Assignment A:
List every plug-in type for which servlet classes are to be created, according to the page on deploying LarKC plugins using JEE technology.
Assignment B:
For each statement, answer yes or no as to whether it agrees with the page on deploying LarKC plugins using JEE technology, and quote the words that decide it: (i) The plug-in proxy classes to be created are on the server side. (ii) The page is also meant as a place to discuss the issues raised. (iii) The simple workflow demo is to be reworked as a standalone Web application.

Extract provided:

###

• LarkcProject
• WP5
• DeployingPluginsWithJEE

Deploying Plugins Using JEE Technology

1. Purpose

This page is intended to record the results from attempting to deploy LarKC plugins using JEE technology and to be a focus for discussion over the issues raised. The basic approach is as follows:

1. Create servlet classes (containers) for each of the plug-in types (query transformer, identifier, data transformer, selecter, reasoner)

2. Create a converter utility that takes the existing <plugin_name>.larkc files and converts them to a Web Application Archive (.war) files that can be deployed to an application server, e.g. apache tomcat.

3. Create client-side plug-in proxy classes that communicate with the plug-in containers to instantiate, invoke and destroy plug-in instances.
4. For testing purposes, extend the simple workflow demo to use plug-ins deployed in this way
5. For further experimentation, rework the simple workflow demo as a standalone Web application (servlet).

###

Data for review:
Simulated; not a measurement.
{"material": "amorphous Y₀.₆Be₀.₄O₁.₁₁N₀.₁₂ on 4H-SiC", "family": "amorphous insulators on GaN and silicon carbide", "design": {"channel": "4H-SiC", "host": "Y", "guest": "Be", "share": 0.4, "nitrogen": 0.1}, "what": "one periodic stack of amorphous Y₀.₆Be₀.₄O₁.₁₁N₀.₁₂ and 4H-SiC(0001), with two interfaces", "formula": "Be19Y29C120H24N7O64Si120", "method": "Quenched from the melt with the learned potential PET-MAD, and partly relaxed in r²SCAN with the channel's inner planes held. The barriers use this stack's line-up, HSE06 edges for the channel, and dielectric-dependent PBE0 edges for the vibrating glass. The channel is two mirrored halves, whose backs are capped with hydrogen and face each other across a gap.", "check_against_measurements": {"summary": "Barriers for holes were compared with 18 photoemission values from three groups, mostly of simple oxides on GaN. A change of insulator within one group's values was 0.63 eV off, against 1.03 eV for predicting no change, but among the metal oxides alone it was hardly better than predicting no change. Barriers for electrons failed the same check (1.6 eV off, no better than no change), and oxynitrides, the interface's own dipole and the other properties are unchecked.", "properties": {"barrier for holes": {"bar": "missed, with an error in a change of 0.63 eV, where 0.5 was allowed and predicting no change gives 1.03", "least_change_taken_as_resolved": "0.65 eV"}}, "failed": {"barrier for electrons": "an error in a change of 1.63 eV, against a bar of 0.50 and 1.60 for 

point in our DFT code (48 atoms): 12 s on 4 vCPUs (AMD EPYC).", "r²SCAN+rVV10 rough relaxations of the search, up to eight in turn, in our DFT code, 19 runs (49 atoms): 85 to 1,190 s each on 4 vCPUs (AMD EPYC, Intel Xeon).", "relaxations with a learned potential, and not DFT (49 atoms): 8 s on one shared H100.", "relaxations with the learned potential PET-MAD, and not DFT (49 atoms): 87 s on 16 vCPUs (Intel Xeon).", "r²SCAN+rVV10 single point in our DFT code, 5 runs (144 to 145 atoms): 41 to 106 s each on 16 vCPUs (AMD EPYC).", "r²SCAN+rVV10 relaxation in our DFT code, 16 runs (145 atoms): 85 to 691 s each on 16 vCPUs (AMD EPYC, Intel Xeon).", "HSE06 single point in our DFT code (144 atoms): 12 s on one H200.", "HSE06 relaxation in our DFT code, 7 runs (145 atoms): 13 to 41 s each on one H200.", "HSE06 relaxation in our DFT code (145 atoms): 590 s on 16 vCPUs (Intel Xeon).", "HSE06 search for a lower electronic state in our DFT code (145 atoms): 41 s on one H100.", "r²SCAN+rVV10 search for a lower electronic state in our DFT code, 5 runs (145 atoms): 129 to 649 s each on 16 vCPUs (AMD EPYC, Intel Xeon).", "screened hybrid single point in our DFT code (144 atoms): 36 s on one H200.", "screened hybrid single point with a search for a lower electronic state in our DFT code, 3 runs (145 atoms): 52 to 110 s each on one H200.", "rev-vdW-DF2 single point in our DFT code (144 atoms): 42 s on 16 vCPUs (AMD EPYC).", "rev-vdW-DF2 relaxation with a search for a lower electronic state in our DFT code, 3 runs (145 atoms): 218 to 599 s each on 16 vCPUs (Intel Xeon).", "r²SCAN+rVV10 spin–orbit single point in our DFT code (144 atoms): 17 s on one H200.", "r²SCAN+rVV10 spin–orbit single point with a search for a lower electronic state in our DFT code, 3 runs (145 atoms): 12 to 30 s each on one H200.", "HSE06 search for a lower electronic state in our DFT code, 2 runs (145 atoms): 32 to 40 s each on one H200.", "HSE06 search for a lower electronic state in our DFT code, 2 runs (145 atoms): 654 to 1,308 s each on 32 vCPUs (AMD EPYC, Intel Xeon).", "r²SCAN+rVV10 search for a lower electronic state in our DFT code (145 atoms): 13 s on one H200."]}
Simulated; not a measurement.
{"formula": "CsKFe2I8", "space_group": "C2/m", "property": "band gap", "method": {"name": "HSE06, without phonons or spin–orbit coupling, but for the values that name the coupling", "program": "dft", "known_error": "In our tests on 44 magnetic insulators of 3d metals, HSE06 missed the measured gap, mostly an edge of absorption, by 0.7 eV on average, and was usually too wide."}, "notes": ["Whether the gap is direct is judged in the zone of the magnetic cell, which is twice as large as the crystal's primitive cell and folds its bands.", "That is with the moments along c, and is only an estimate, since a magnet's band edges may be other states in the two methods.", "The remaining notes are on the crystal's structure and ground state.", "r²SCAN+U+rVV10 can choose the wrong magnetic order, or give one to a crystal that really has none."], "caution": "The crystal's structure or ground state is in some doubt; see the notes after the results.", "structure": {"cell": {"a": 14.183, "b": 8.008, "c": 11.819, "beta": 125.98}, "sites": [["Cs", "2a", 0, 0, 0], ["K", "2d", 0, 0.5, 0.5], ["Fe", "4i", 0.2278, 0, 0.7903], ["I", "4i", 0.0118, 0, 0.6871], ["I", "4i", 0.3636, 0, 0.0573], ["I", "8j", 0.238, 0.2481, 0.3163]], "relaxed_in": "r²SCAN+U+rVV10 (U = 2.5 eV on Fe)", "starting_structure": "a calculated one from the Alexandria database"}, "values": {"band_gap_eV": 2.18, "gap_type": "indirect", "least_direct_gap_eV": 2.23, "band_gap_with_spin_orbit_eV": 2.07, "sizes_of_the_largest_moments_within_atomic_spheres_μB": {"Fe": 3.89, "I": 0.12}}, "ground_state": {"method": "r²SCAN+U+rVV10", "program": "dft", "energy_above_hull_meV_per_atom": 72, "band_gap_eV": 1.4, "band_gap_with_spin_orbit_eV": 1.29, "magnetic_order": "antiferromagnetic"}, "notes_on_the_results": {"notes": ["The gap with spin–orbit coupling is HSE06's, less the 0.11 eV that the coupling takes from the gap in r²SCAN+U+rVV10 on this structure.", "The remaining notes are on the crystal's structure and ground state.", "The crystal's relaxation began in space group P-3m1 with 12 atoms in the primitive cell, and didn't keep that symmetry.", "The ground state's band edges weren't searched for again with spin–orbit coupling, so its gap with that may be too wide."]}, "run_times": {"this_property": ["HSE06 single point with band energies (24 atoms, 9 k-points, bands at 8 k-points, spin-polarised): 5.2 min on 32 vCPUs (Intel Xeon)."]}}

###

Answer area A:
- query transformer
- identifier
- data transformer
- selecter
- reasoner

Answer area B:
(i) No: "Create client-side plug-in proxy classes"
(ii) Yes: "to be a focus for discussion over the issues raised"
(iii) Yes: "rework the simple workflow demo as a standalone Web application (servlet)"